[Text block]

--------------------------------

Simulations were conducted to comprehensively evaluate and analyze the performance of the RAGMSPPF method. The comparison analysis with the PF and GMSPPF methods is also discussed in this section.

### Lognormal probability density

For comparison, simulations were conducted under the same conditions by the proposed RAGMSPPF as well as the PF and GMSPPF, respectively. Consider the state and measurement models [19].

$\dot{x}\text{}=\text{}\mathrm{sin}x+\Gamma (t)$

${z}_{k}\text{}=\text{}{x}_{k}^{2}+{v}_{k}\text{}\left(30\right)$

${x}_{0}=0.1N\left(-0.2,1\right)+0.9\left(0.2,1\right)$

where $\Gamma (t)\in N(0,Q),\text{}{v}_{k}\in N(0,R),$ Q = 1, and R = 1. The sampling time was Δt = 0.25s and measurements were updated every 0.1s. The particle number for the PF was set to 500. A 5-3-1 scheme (a 5-component GMM (Gaussian Mixture Model) for the state posterior, a 3-component GMM to approximate the process noise, and a 1-component GMM for the measurement noise) was used in the GMSPPF and RAGMSPPF. The estimation accuracy for the nonlinear system was calculated in terms of root mean square error (RMSE), which is defined as

$RMSE\text{}=\text{}\sqrt{\frac{1}{N}{\displaystyle \sum}_{i=1}^{N}{({x}_{k}^{i}-{\widehat{x}}_{k}^{i})}^{2}}\text{}\left(31\right)$

When the nonlinear system is of multi-dimensional distribution, the state estimations of the PF, GMSPPF and RAGMSPPF are compared in terms of the lognormal probability density defined by

$L\text{}=\text{}{\displaystyle \sum}_{j=1}^{M}\mathrm{log}{\displaystyle \sum}_{i=1}^{N}{w}_{k}^{i}N\left({x}_{k}{}^{j}|{\widehat{x}}_{k}^{i},{P}_{k}^{i}\right)\text{}\left(32\right)$

where ${\widehat{x}}_{k}^{i}$ and ${P}_{k}^{i}$ are obtained from the above three filters, respectively. It can be seen from (32) that the larger the lognormal probability density is, the more accurate the estimation is.

--------------------------------

[Instructions to follow]
Check these three statements against the text on the RAGMSPPF simulations. For each one, reply yes if it agrees with the text or no if it does not, and quote the words that decide it.
1. The PF used 500 particles.
2. In the 5-3-1 scheme, the process noise was approximated by a 1-component GMM.
3. A larger lognormal probability density means a more accurate estimation.

[Data provided]

--------------------------------

{"formula": "KTlInTaSe4", "sg": "No. 23", "xc": "N12", "enthalpy of formation [eV atom⁻¹]": -0.64}
{"formula": "Sc2InS", "sg": "No. 166", "xc": "optB88-vdW", "remark": "doubtful: it includes the strain energy of another functional's geometry", "enthalpy of formation [eV atom⁻¹]": -1.29}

--------------------------------

[Response area]
1. Yes: "The particle number for the PF was set to 500."
2. No: "a 3-component GMM to approximate the process noise"
3. Yes: "the larger the lognormal probability density is, the more accurate the estimation is"